True. Options is the combination of actions of MDP and therefore can form another MDP.
True or False: Nash equilibria can only be pure, not mixed.
False. Pure strategies are just a subset of mixed strategies where the probably is always 100% for those actions.
True or False: An optimal pure strategy does not necessarily exist for a two-player, zero-sum finite deterministic game with perfect information.
True. Simple games like Rock Paper Scissors don’t have pure optimal strategy.
True or False: The “folk theorem” states that the notion of threats can stabilize payoff profiles in one-shot games.
False. The “folk theorem” is stated to occur in infinite games. In one-shot games, it is finite and the stabilization found by folk theorem won’t occur.
True or False: If following the repeated game strategy “Pavlov”, we will cooperate until our opponent defects. Once an opponent defects we defect forever.
False. The ‘Pavlov’ is more align to the tip 4 tat strategy where you would cooperate if they cooperated and defect if they defected. The stated strategy is actually “Grim Trigger”.
True or False: Correlated equilibria rely on coordination, like side payments.
False: Competitive Cooperation (CoCo) is relies on coordination, like on side payments. Correlated equilibria relies on rationality contraints and shared Q-tables and without explicit coordination.
True or False: “Subgame perfect” means that every stage of a multistage game has a Nash equilibrium.
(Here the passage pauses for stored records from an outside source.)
Estimates, from a fitted model

For each compound: ML-estimated band gap energy [eV]; ML-estimated thermal conductivity [W/(m K)]; ML-estimated volume per atom [Å³/atom]
Na₀.₀₁CaVAg₀.₉₉O₄, 2.9, 1.77, 13.89
Ga₁₀Pb₆O₂₁, 3.7, 2.63, 15.38
LaN₄.₈₅O₀.₁₅Si₃, 4.6, 8.4, 11.94
Zn0.95Mn0.05MoO4, 3.4, 2.21, 14.21
Sn₀.₈₅Ge₀.₁₅Se₂, 1.6, 1.63, 28.2
Ba₂ZnP₂, 1.3, 1.28, 28.9
BiAg6Se6, 0.56, 0.234, 23.2
CsSrH₃, 4.5, 2.35, 22.9
Zn₂Al₁₀O₁₇, 7.3, 9.1, 9.45
In1.45Ga0.55HgSe4, 1.6, 0.95, 27.2
RbCeSe₃, 1.6, 1.08, 31.4
InBi2S4I (C2/m), 1.5, 0.65, 26.0
CdBiSO, 1.4, 1.14, 19.89
Gd₂.₁Nd₄.₉YO₁₂, 5.0, 2.27, 15.71
EuZnGeSe4, 2.2, 1.17, 26.3
Zn₂SSeO₇, 5.2, 1.51, 12.61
Estimates, from a fitted model

The ML-estimated Young's modulus of Hf0.1Nb0.9C0.87 equals 440 GPa.

The ML-estimated Young's modulus of CuSn2 equals 67 GPa.

The ML-estimated Young's modulus of SnPbO4 equals 269 GPa.

The ML-estimated Young's modulus of AlAgGe equals 90 GPa.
# Surrogate-model predictions for real and hypothetical materials

| Compound | Theory | Remark | ΔE_form [eV/atom] |
|---|---|---|---|
| amorphous SiLaON (20.9 at.% Si, 17.1 at.% La, 51.5 at.% O and 10.6 at.% N) | ML-r2SCAN+rVV10 | a learned potential made the glass | -3.05 |
| amorphous silicon zinc aluminum oxide (Si₀.₇₃Zn₀.₁₉Al₀.₀₈O₁.₇₇) | ML-r2SCAN+rVV10 | a learned potential made the glass | -2.77 |
| amorphous Hf58Al22Zr10W10 oxynitride with 5% N | ML-r2SCAN+rVV10 | a learned potential made the glass | -3.31 |
| amorphous yttrium silicon hafnium oxide (Y₀.₄₄Si₀.₃₃Hf₀.₂₃O₁.₇₈) | ML-r2SCAN+rVV10 | a learned potential made the glass | -3.55 |
| amorphous Cr-Fe-P (24 at.% Fe and 9 at.% P, balance Cr) | ML-DFT (r2SCAN) | a learned potential made the glass | 0.26 |
| amorphous Ta-Nb-O (cation ratio Ta:Nb = 74:26) | ML-r2SCAN+rVV10 | a learned potential made the glass | -2.98 |
| amorphous Si₀.₈₁₉N₀.₁₈₁:H (6 at.% H, 2.383 g/cc) | ML-r2SCAN+rVV10 | a learned potential made the glass | -0.07 |
| amorphous silicon strontium phosphorus oxide (Si₀.₇₂Sr₀.₁₈P₀.₁O₁.₈₇) | ML-r2SCAN+rVV10 | a learned potential made the glass | -2.99 |
| amorphous C71As29 at 2.315 g/cm³ | ML-r2SCAN+rVV10 | a learned potential made the glass | 0.48 |
| amorphous Ta50Al22Cr16Si12 oxynitride with 45% N | ML-r2SCAN+rVV10 | a learned potential made the glass | -2.14 |
| amorphous GaYAlON (23.5 at.% Ga, 11.3 at.% Y, 8.7 at.% Al, 38.3 at.% O and 18 at.% N) | ML-r2SCAN+rVV10 | a learned potential made the glass | -2.18 |
| amorphous Ca-La-Zr (25 at.% La and 19 at.% Zr, balance Ca) | ML-DFT (r2SCAN) | a learned potential made the glass | 0.16 |
| amorphous Al64Ti21Si15 oxide | ML-r2SCAN+rVV10 | a learned potential made the glass | -3.19 |
| amorphous Y67Ni14Al13Hf6 oxide | ML-r2SCAN+rVV10 | a learned potential made the glass | -3.55 |
| amorphous Sn-Si-O (cation ratio Sn:Si = 58:42) | ML-r2SCAN+rVV10 | a learned potential made the glass | -2.19 |
| amorphous Sc41In39Sn20 oxide | ML-r2SCAN+rVV10 | a learned potential made the glass | -2.56 |
| amorphous SiCaYON (21.8 at.% Si, 13.6 at.% Ca, 5.8 at.% Y, 44.7 at.% O and 14.1 at.% N) | ML-r2SCAN+rVV10 | a learned potential made the glass | -2.80 |
| amorphous indium gallium tungsten oxide (In₀.₅Ga₀.₃₈W₀.₁₂O₁.₆₈) | ML-r2SCAN+rVV10 | a learned potential made the glass | -1.93 |
| amorphous K25Sb11Se28Te36 | ML-r2SCAN+rVV10 | a learned potential made the glass | -0.33 |
| amorphous As-Te-Se-Ge (32 at.% Te, 18 at.% Se and 17 at.% Ge, balance As) | ML-r2SCAN+rVV10 | a learned potential made the glass | 0.03 |
| amorphous Sn51Zn22Al14Si13 oxide | ML-r2SCAN+rVV10 | a learned potential made the glass | -2.07 |
| amorphous Ta-N (32 at.% N, balance Ta) | ML-DFT (r2SCAN) | a learned potential made the glass | -0.55 |
| amorphous Hf52Zr18Ta17Si13 oxide | ML-r2SCAN+rVV10 | a learned potential made the glass | -3.48 |
| amorphous Ge-Te-Mg-S (35 at.% Te, 17 at.% Mg and 10 at.% S, balance Ge) | ML-r2SCAN+rVV10 | a learned potential made the glass | -0.27 |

* AgAl3P2S2 (space group P-4m2): ML-r²SCAN+rVV10 hole mass (along c) 3.9 m_e
* O8RaRe2 (space group P-3m1): ML-r²SCAN+rVV10 hole mass (along c) 5.5 m_e
* Ge2Si3Se5 (space group P21): ML-r²SCAN+rVV10 hole mass (along c) 1.23 m_e
* F4Li2Zn (space group Cmmm): ML-r²SCAN hole mass (along c) 3.3 m_e
* Ba3SiTe4 (space group Pmmm): ML-r²SCAN+rVV10 hole mass (along c) 2.45 m_e
* Ba2SrTe3 (space group P-3m1): ML-r²SCAN+rVV10 hole mass (along c) 0.71 m_e
* CdCs2K2S10Zr3 (space group R3m): ML-r²SCAN+rVV10 hole mass (along c) 8.6 m_e
* Bi2O6SiZn (space group R3): ML-r²SCAN hole mass (along c) 4.0 m_e
* K3As (space group P63/mmc): ML-r²SCAN+rVV10 hole mass (along c) 6.6 m_e
* F4OTe (space group I4): ML-r²SCAN+rVV10 hole mass (along c) 10.6 m_e
* MgPo2Rb2 (space group Ibam): ML-r²SCAN+rVV10 hole mass (along c) 1.17 m_e
* F2OSr2 (space group C2/m): ML-r²SCAN hole mass (along c) 7.7 m_e
* Ca3Nb2Nd2O15Ti2 (space group P-3m1): ML-r²SCAN hole mass (along c) 3.4 m_e
* F6KRbTe (space group P3): ML-r²SCAN hole mass (along c) 9.2 m_e
* NaFe4Co2CuS7 (space group R-3m): ML-r²SCAN+rVV10 hole mass (along c) 10.0 m_e
* Al7CrO24Y8 (space group P2/m): ML-r²SCAN hole mass (along c) 7.4 m_e
* Br6CsCuY (space group P-1): ML-r²SCAN+rVV10 hole mass (along c) 8.8 m_e
* AuS2Tl (space group P4/mbm): ML-r²SCAN+rVV10 hole mass (along c) 0.70 m_e
* MoSe4Tl2 (space group C2): ML-r²SCAN hole mass (along c) 1.30 m_e
* O6Rh2RuSr (space group R3): ML-r²SCAN hole mass (along c) 4.5 m_e
* CoGa3O19Pa2V4 (space group Pmm2): ML-r²SCAN hole mass (along c) 17.3 m_e
* LiAl5Te8 (space group P-42m): ML-r²SCAN+rVV10 hole mass (along c) 6.8 m_e
* Ac3Al5ZrO14 (space group P321): ML-r²SCAN hole mass (along c) 2.28 m_e
* N3PTh3 (space group R-3): ML-r²SCAN hole mass (along c) 1.59 m_e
Values estimated by a neural network for known or invented materials (not calculations).

| Formula | Method | Remark | Static dielectric constant |
|---|---|---|---|
| amorphous 43.9In2O3·34.5SnO2·21.6ZnO | ML-DFT-r2SCAN | a learned potential made the glass | 15.7 |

Estimates, from a fitted model

For each compound: ML-estimated Young's modulus [gigapascals]; ML-estimated bulk modulus B [GPa]
Hf₇Rh 104 110
Ti₃Hf₇C₇N₃ 462 250
Ta0.48Fe0.52 268 250
Sr₂Zr₃C₂N₃ 229 150
ZrDy₂ 65 52
Ni₂Fe₀.₉Cr₀.₁Si 164 190
Ru₀.₀₆Re₀.₉₄B₂ 636 360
Q: What does ML-r²SCAN+rVV10 give for C24H20AlCl4P (space group I-4)?
A: The average electron effective mass is 5.2 m0.

Q: What does ML-r2SCAN give for sodium silver gallium oxide (NaAg7Ga8O16) (space group C2/m, #12)?
A: The average electron effective mass is 0.39 m0.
A fitted model's guesses (not calculations)

Q: What does ML-DFT-r2SCAN give for Ca₂Pt(PO₄)₂ (#12)?
A: The P-wave velocity VP is 5.0 km/s.

Task: estimate the ML-r2SCAN+rVV10 with HSE06 band edges result for a cubic NaCl(100)/Sr₂CaMoS₆(110) (I4/m) junction.
Answer: band offset CBM(NaCl) − CBM(Sr₂CaMoS₆) 3.0 eV

Q: What does ML-HSE06 with spin–orbit coupling give for an In₀.₆₂₅Al₀.₃₇₅As₀.₃₁₂₅P₀.₆₈₇₅/In₀.₂₅Al₀.₇₅As₀.₃₇₅P₀.₆₂₅ heterostructure, coherently strained to (001)-oriented GaAs?
A: The predicted energy gap of In₀.₆₂₅Al₀.₃₇₅As₀.₃₁₂₅P₀.₆₈₇₅ is 1.9 eV.

Task: estimate the ML-r2SCAN+rVV10 and r2SCAN result for InTe₂ (#4).
Answer: largest thickness-shear coupling k² 9 %

Q: What does ML-r2SCAN+rVV10 shifted to the HSE06 gap give for Au4SiSe4 (P-1)?
A: The refractive index along the c axis at 589 nm is 3.4.

Q: What does ML-DFT-r2SCAN give for Y₅Zr₈Nb₂Ag₂Bi₅ (#140)?
A: The DOS at the Fermi level is 0.8 per eV per atom.

Task: estimate the ML-r2SCAN with HSE06 band edges result for a La_Ba center in monoclinic Ba₂BiSbO₆ (in the growth environment that most promotes this defect) (remark: further charges may be stable).
Answer: formation energy (charge +1, Fermi level at VBM) -0.8 eV

Task: estimate the ML-DFT-r2SCAN result for Cs4KNpTlF10 (Pmc21).
Answer: me* along c 28 m_e

Q: What does ML-r2SCAN+rVV10 give for Sr₃Ni₄Sn₂Sb₈ (#5)?
A: The energy width ΔE of the hyperbolic window is 0.00 eV.

Task: estimate the ML-r2SCAN shifted to the HSE06 gap result for Rb₂VNO₆ (#62).
Answer: n(0) 1.7

Task: estimate the ML-DFT-r2SCAN result for SrHg2 (P63/mmc).
Answer: Young's modulus 42 GPa

Q: What does ML-DFT-r2SCAN give for Sc2RuSi2 (P4/mbm)?
A: The figure of merit ρλ along the optimal transport axis is 13 ×10⁻¹⁶ Ω m².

Formula	Space group	System	Theory	Remark	Result
Y2PaRu2	C2/c	-	ML-DFT-r2SCAN	-	resistivity at 300 K 173 μΩ cm
Rb6Np3Nb2VBi3O22	Pnma	-	ML-DFT-HSE06	-	predicted band gap 2.8 eV
BaNiAs2	Cmcm	-	ML-r²SCAN+rVV10	-	bulk modulus 75 GPa
PtTe2 on ZnS(110)	-	-	ML-DFT-r2SCAN	-	interface energy 0.8 J/m²
BaBeF4 (barium fluoroberyllate)	P21/c	temp. 300 K	ML-DFT-r2SCAN	-	isotopically pure lattice thermal conductivity 1.3 W/(m K)
SrVGa2As2O8	P2	Ga and Sr on each other's sites, charge: 0	ML-DFT-r2SCAN	-	energy to exchange two nearby atoms 3.1 eV
a-ZrBON (30.4 at.% Zr, 4.5 at.% B, 59.8 at.% O and 5.2 at.% N)	-	-	ML-r²SCAN+rVV10	a learned potential made the glass	density 5.2 g/cm³
CoNiIr	Imm2	Ir and Co on each other's sites, charge: 0	ML-r²SCAN+rVV10	-	energy to exchange two nearby atoms 0.0 eV
InGaP2(001)/ZrIr2 interface	-	-	ML-DFT-r2SCAN	-	interface energy 0.4 J/m²
KLi(AlH4)2	P3m1	-	ML-DFT-r2SCAN	-	mean electron effective mass 0.7 electron masses
Cs2Li2PuNpO6	P4/nmm	at 300 K	ML-DFT-r2SCAN	-	isotopically pure lattice thermal conductivity 2.9 W/(m K)
1L-TiS3/MoSi2(110) interface	-	-	ML-r²SCAN+rVV10 with HSE06 band edges	this method failed a lab check	electron barrier 0.2 eV
a-Ga-Te-Sb-Se (21 at.% Te, 18 at.% Sb and 17 at.% Se, balance Ga)	-	-	an ML model of a learned potential	-	density 5.1 g/cm³
KMgP3O9	P-6c2	N_O center	ML-DFT-HSE06	further charges may be stable	transition level above valence band (0/-1) 2.2 eV
rhombohedral NaScO2(0001) covered by cubic SrTiO3(100)	-	-	ML-r²SCAN+rVV10	this method failed a lab check	work of separation 1.2 J/m²
FrBiS2	R-3m	-	ML-DFT-r2SCAN	-	electronic permittivity by r2SCAN 7.3
Rb2GeS3	P-1	S vacancy, in the growth that favours it most	ML-r²SCAN+rVV10 with HSE06 band edges	further charges may be stable	formation energy with Fermi level in mid gap 0.8 eV
MnAl5	P6322	-	ML-DFT-r2SCAN	-	shear modulus 65 GPa
Fe3Si2Pt	Pmn21	-	ML-DFT-r2SCAN	-	predicted band gap 0.0 eV
BeTe(001)/YAg interface	-	-	ML-r²SCAN with HSE06 band edges	this method failed a lab check	electron barrier 1.1 eV
Re (rhenium)	Im-3m	dilute Sc solute	ML-DFT-r2SCAN	-	heat of solution from its element -0.3 eV
hexagonal Ba4Ta2O9(10-10) grown on cubic ScNiSb(110)	-	-	ML-r²SCAN+rVV10 with HSE06 band edges	-	valence offset (film less substrate) -3.3 eV
Ba(110) on VN(110) (rock salt structure)	-	-	ML-r²SCAN+rVV10	this method failed a lab check	work of separation 2.2 J/m²
TiTaC2	P63/mmc	-	ML-DFT-r2SCAN	-	plasma frequency 4.2 eV
GaAl	Pm-3m	-	ML-PBEsol+SOC	-	resistivity at 300 K 6 μΩ cm
(1 0 0) InPS4 surface	I-4	-	ML-r²SCAN+rVV10	-	ionization potential 6.5 eV
Mg2Ti2V2CuNi9O18	P-1	-	ML-r²SCAN+U	-	bulk modulus 189 GPa
(1 0 0) YIr4In surface	F-43m	-	ML-RPBE	-	adsorption energy of O by RPBE -0.3 eV
NaGaCl4	Pnma	-	ML-DFT-r2SCAN	-	predicted band gap 5.2 eV
SrZr3SnO8	P1	(100) surface, from the bulk band edges	ML-r²SCAN+rVV10	-	ionization potential 5.2 eV
NaAgCoBr4	I-4	-	ML-DFT-HSE06	-	predicted band gap 3.7 eV
(11-20) LuCd12Zn3NTe15 surface	R3m	-	ML-DFT-r2SCAN	-	surface energy 0.3 J/m²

| formula | symmetry | theory | remark | result |
|---|---|---|---|---|
| rhombohedral Nb3MgCa4N8 | R-3m | ML-DFT (r2SCAN) | - | formation energy -1.3 eV per atom |
| hafnium aluminum lanthanum yttrium oxynitride glass (Hf0.66Al0.16La0.15Y0.03O0.803N0.684) | - | ML-DFT (r2SCAN) | a learned potential made the glass | static dielectric constant 22 |
| triclinic NbSb3O7 | P-1 | ML-DFT (r2SCAN) | - | bulk modulus 38 GPa |
| Ba4Cr2NiRu2O16 | R32 | ML-r²SCAN+U | - | shear modulus 39 GPa |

Crystal, Theory, Density [g/cm³]
"a-Ge-Y-Ti-O-N (cation ratio Ge:Y:Ti = 45:39:16, N/(N+O) = 0.32)", an ML model of a learned potential, 4.6
"a-As–Sb–Te (13 at.% As, 35 at.% Sb and 52 at.% Te)", an ML model of a learned potential, 5.9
Approximate values from a learned model (not simulated directly):

ML-r2SCAN+rVV10 predicts that amorphous La66H34 at 1.704 g/cm³ (remark: a learned potential made the glass) has an elastic modulus of 31.6 GPa. ML-r2SCAN+rVV10 gives amorphous Zn58In32Al10 oxide (remark: a learned potential made the glass) an elastic modulus of 100 GPa. ML-r2SCAN+rVV10 predicts that amorphous Hf78Al22 oxynitride with 32% N (remark: a learned potential made the glass) has an elastic modulus of 165 GPa. ML-r2SCAN+rVV10 gives amorphous Te56La28Zn16 oxide (remark: a learned potential made the glass) an elastic modulus of 48.7 GPa.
Output of a DFT surrogate for real and hypothetical materials (not calculations):

ML-r2SCAN+rVV10 with HSE06 band edges run on cubic BaTe(100) on cubic ZnAl₂S₄(100) finished: valence-band edge of BaTe above that of ZnAl₂S₄ = 1.97 eV
ML-r2SCAN+rVV10 with HSE06 band edges run on tetragonal Ca₄P₂O(101) on cubic Si(100), fit 3 finished: valence-band edge of Ca₄P₂O above that of Si = -0.57 eV
ML-r2SCAN+rVV10 with HSE06 band edges run on cubic KHgF₃(100) on cubic CaS(100) finished: valence-band edge of KHgF₃ above that of CaS = -1.27 eV
ML-r2SCAN+rVV10 with HSE06 band edges run on Pbca PdSe2(001) on P43212 ZnP2(001) finished: valence-band edge of PdSe₂ above that of ZnP₂ = 0.38 eV
ML-r2SCAN+rVV10 with HSE06 band edges run on orthorhombic AlTaO₄(010) on trigonal La₂O₃(0001) finished: valence-band edge of AlTaO₄ above that of La₂O₃ = -0.51 eV
ML-r2SCAN+rVV10 with HSE06 band edges run on tetragonal Ca₂ZnN₂(110) on monoclinic InTaO₄(110) finished: valence-band edge of Ca₂ZnN₂ above that of InTaO₄ = 2.58 eV
ML-r2SCAN+rVV10 with HSE06 band edges run on monoclinic BiVO₄(010) on hexagonal Ca₅P₃O₁₂F(0001) finished: valence-band edge of BiVO₄ above that of Ca₅P₃O₁₂F = 0.52 eV
ML-r2SCAN+rVV10 with HSE06 band edges run on P21/c La2SiO5(10-1) on P42/mnm SnO2(110), fit 2 finished: valence-band edge of La₂SiO₅ above that of SnO₂ = 0.53 eV
ML-r2SCAN+rVV10 with HSE06 band edges run on hexagonal InGaO₃(10-10) on monoclinic Bi₂Se₃O₁₀(100) finished: valence-band edge of InGaO₃ above that of Bi₂Se₃O₁₀ = 0.71 eV
ML-r2SCAN+rVV10 with HSE06 band edges run on cubic RuTe₂(110) on rhombohedral MgPdF₆(01-12) finished: valence-band edge of RuTe₂ above that of MgPdF₆ = 2.86 eV
ML-r2SCAN+rVV10 with HSE06 band edges run on orthorhombic YScO₃(100) on hexagonal MoTe₂(0001) finished: valence-band edge of YScO₃ above that of MoTe₂ = -1.92 eV
ML-r2SCAN+rVV10 with HSE06 band edges run on Pnma BaCu2Se2(101) on Fm-3m SrO(100) finished: valence-band edge of BaCu₂Se₂ above that of SrO = 1.70 eV
ML-r2SCAN+rVV10 with HSE06 band edges run on rhombohedral TlSbTe₂(0001) on cubic RbF(100) finished: valence-band edge of TlSbTe₂ above that of RbF = 4.29 eV
ML-r2SCAN+rVV10 with HSE06 band edges run on cubic BaF₂(111) on cubic BeSe(110) finished: valence-band edge of BaF₂ above that of BeSe = -4.56 eV
ML-r2SCAN+rVV10 with HSE06 band edges run on Pnma Sn2S3(101) on Fd-3m C(110) finished: valence-band edge of Sn₂S₃ above that of C = 1.13 eV
ML-r2SCAN+rVV10 with HSE06 band edges run on P-3m1 MgI2(01-11) on P63mc AlN(10-10) finished: valence-band edge of MgI₂ above that of AlN = 0.53 eV
ML-r2SCAN+rVV10 with HSE06 band edges run on R-3m RbTmS2(10-14) on P42/mnm NiF2(110) (remark: 4f levels left out) finished: valence-band edge of RbTmS₂ above that of NiF₂ = 2.69 eV
ML-r2SCAN+rVV10 with HSE06 band edges run on cubic BaS(100) on orthorhombic Si₂N₂O(110), fit 3 finished: valence-band edge of BaS above that of Si₂N₂O = 0.81 eV
ML-r2SCAN+rVV10 with HSE06 band edges run on SiO₂(101) (P4₁2₁2) on cubic LiI(111) finished: valence-band edge of SiO₂ above that of LiI = -3.07 eV
ML-r2SCAN+rVV10 with HSE06 band edges run on cubic PbSe(111) on cubic GaAs(111)A, fit 3 finished: valence-band edge of PbSe above that of GaAs = -0.03 eV
ML-r2SCAN+rVV10 with HSE06 band edges run on rhombohedral Ba₂BiSbO₆(01-12) on hexagonal MoSe₂(0001) finished: valence-band edge of Ba₂BiSbO₆ above that of MoSe₂ = 0.66 eV
ML-r2SCAN+rVV10 with HSE06 band edges run on P41212 SiO2(101) on P21/c Ba2Bi2O5(10-1) finished: valence-band edge of SiO₂ above that of Ba₂Bi₂O₅ = -3.17 eV
ML-r2SCAN+rVV10 with HSE06 band edges run on cubic AlSb(110) on cubic CsH(100) finished: valence-band edge of AlSb above that of CsH = -0.07 eV
ML-r2SCAN+rVV10 with HSE06 band edges run on cubic Cu₃VSe₄(110) on tetragonal AgGaSe₂(101) finished: valence-band edge of Cu₃VSe₄ above that of AgGaSe₂ = 0.40 eV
Compound, Space group, System, Method, Remark, Result
Nb₃Ga₂ deposited on InGaAs₂(001), -, -, ML-r2SCAN, -, interface energy 0.7 J/m²
LiBeN, P21/c, Co on Be's site, ML-r2SCAN with HSE06 band edges, further charges may be stable, transition level above valence band (0/-1) 3.2 eV
P42/mnm MoO2(100) on P42/mmc PtS(101), -, -, ML-r2SCAN+rVV10, this method failed a lab check, work of separation 0.7 J/m²
Si0.6875Ge0.3125/Si0.78125Ge0.21875 on Si0.5Ge0.5(001), -, -, ML-HSE06 + SOC, this method failed a lab check, hole barrier from the first layer into the second 0.1 eV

# Predictions of a model fitted to DFT (not simulated directly)

Crystal  Symmetry  System  Theory  Remark  Result
In0.1875Al0.0625Ga0.75As/In0.875Al0.125As0.1875P0.8125, coherently strained to (001)-oriented InP  -  -  ML-HSE06 + spin-orbit coupling  this method failed a lab check  conduction-band edge of In0.875Al0.125As0.1875P0.8125 above that of In0.1875Al0.0625Ga0.75As 0.23 eV
triclinic CaNbO4  No. 2  -  ML-HSE  -  predicted band gap 4.81 eV
hexagonal Si3IrPtAuZn3  No. 174  -  ML-r²SCAN  -  G 51 GPa
melt-quenched amorphous TiYOx (Ti:Y = 59:41)  -  -  an ML model of a learned potential  -  volumetric mass density 4.75 g/cm3
rhombohedral Ta2FeHg3Te9  No. 160  -  ML-r²SCAN+rVV10  -  G 14.7 GPa
P-4m2 InGaP2(100) [zincblende (110)] on Fm-3m Cu(111)  -  -  ML-r²SCAN+rVV10  this method failed a lab check  interfacial work of separation 2.01 J/m²
SrN6(001)/calcium oxide (100)  -  -  ML-r²SCAN+rVV10  this method failed a lab check  interfacial work of separation 0.42 J/m²
tetragonal Cs2K4B (1 1 2)  No. 139  -  ML-GGA-PBEsol  -  work function φ 2.08 eV
melt-quenched amorphous Ge–Si–Te–Se (40 at.% Ge, 8 at.% Si, 29 at.% Te and 23 at.% Se)  -  -  an ML model of a learned potential  -  volumetric mass density 4.76 g/cm3
trigonal Ba2SiNiSn4Au2  No. 164  -  ML-r²SCAN  -  plasma frequency ω_p 3.92 eV
Fm-3m ZrO2(110) on C2/c GdNbO4(110)  -  -  ML-r²SCAN+rVV10 with HSE06 band edges  4f levels left out  valence-band edge of ZrO2 above that of GdNbO4 0.44 eV
tetragonal Cs2UFe2Ag6F20  No. 81  -  ML-r²SCAN  -  G 9.9 GPa
monoclinic SrCa2Fe18P12  No. 8  Fe_P + P_Fe antisite pair, charge: 0  ML-r²SCAN  -  ΔE for site exchange of a nearby atom pair 2.46 eV
melt-quenched amorphous SiSrScOx (Si:Sr:Sc = 48:40:12)  -  -  ML-r²SCAN  a learned potential made the glass  E_form -3.22 eV atom⁻¹
orthorhombic CdGeO3 (1 2 0)  No. 62  from the bulk band edges  ML-r²SCAN  -  IP 7.34 eV
rhombohedral Li2RuNbO6  No. 146  Ru vacancy (V(Ru)) diffusion, ion charge: 2, path: the easiest  ML-r²SCAN on a learned potential's paths  -  migration barrier 2.81 eV
tetragonal TaWNi14 (1 0 2)  No. 123  -  ML-r²SCAN  -  specific surface energy 2.60 J/m²
monoclinic Ba2ThZrO6  No. 12  300 K  ML-r²SCAN  -  monoisotopic lattice thermal conductivity 1.83 W/mK
Ba7Cr(AsO3)6  P-1  at 300 K  ML-r²SCAN+U  -  monoisotopic lattice thermal conductivity 0.89 W/mK
orthorhombic K6CdHg2Ge3Te12  No. 65  -  ML-r²SCAN  -  high-frequency dielectric constant ε_∞ (r2SCAN) 7.13
monoclinic Ba4HfMg7Cr4C2N14  No. 9  -  ML-r²SCAN  without LO-TO splitting  highest optical phonon frequency at Γ 1132 cm-1
tetragonal Ag2HgSiTe4 (1 2 3)  No. 82  -  an ML model of the study of adsorption in HSE06 (starting from r²SCAN+rVV10's structures)  -  E_ad of O using HSE06 0.62 eV
potassium hexafluorosilicate (110)/arsenic telluride (001), lattice match 2  -  -  ML-r²SCAN+rVV10  this method failed a lab check  interfacial work of separation 0.17 J/m²
amorphous In49Te27Sn24 oxide  -  -  ML-r²SCAN  a learned potential made the glass  zero-frequency dielectric constant 16.1
orthorhombic O2CoRhP2  No. 26  -  ML-r²SCAN  -  plasma frequency ω_p 1.60 eV
monoclinic BaMgPb2O6 (0 0 1)  No. 12  -  ML-r²SCAN  -  IP 4.09 eV
tetragonal MnBeB2  No. 109  -  ML-GGA-PBEsol  -  predicted band gap 0.00 eV
a-La–Ir–Ta (64 at.% La, 22 at.% Ir and 14 at.% Ta)  -  -  ML-r²SCAN  a learned potential made the glass; the modulus is about 15% above a fully relaxed glass's  Young's modulus 38.6 GPa
melt-quenched amorphous Zr-Si-O-N (cation ratio Zr:Si = 90:10, N/(N+O) = 0.4)  -  -  ML-r²SCAN with HSE06's shift  a learned potential made the glass; this method failed a lab check  predicted optical band gap (Tauc) 3.26 eV
single-layer tin selenide on an iridium oxide (110) electrode  -  -  ML-r²SCAN+rVV10  -  energy per unit area to separate the interface into unrelaxed slabs 2.49 J/m²
LaMgSi6Ag  P-3m1  -  ML-r²SCAN  -  E_form -0.18 eV atom⁻¹
melilite-type Ba2MgSi2O7  -  300 K  ML-r²SCAN  -  monoisotopic lattice thermal conductivity 3.8 W/mK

False: Subgame perfect means that every subgame is a Nash equilibrium.
True or False: Inverse RL means that we invert the reward function before putting an agent in an environment.
False: Inverse RL means the behavior of the of agent derives the reward function of an agent in the environment.
True or False: DEC-POMDPs include communication, this communication allows agents to plan.
True: DEC-POMDPs (Decentralized) allow agents to communicate their actions towards a goal instead of one agent dictating all the actions.
True or False: Policy shaping requires a completely correct oracle to give the RL agent advice.
False: Policy shaping can be done with information with confidence values indicating accuracy.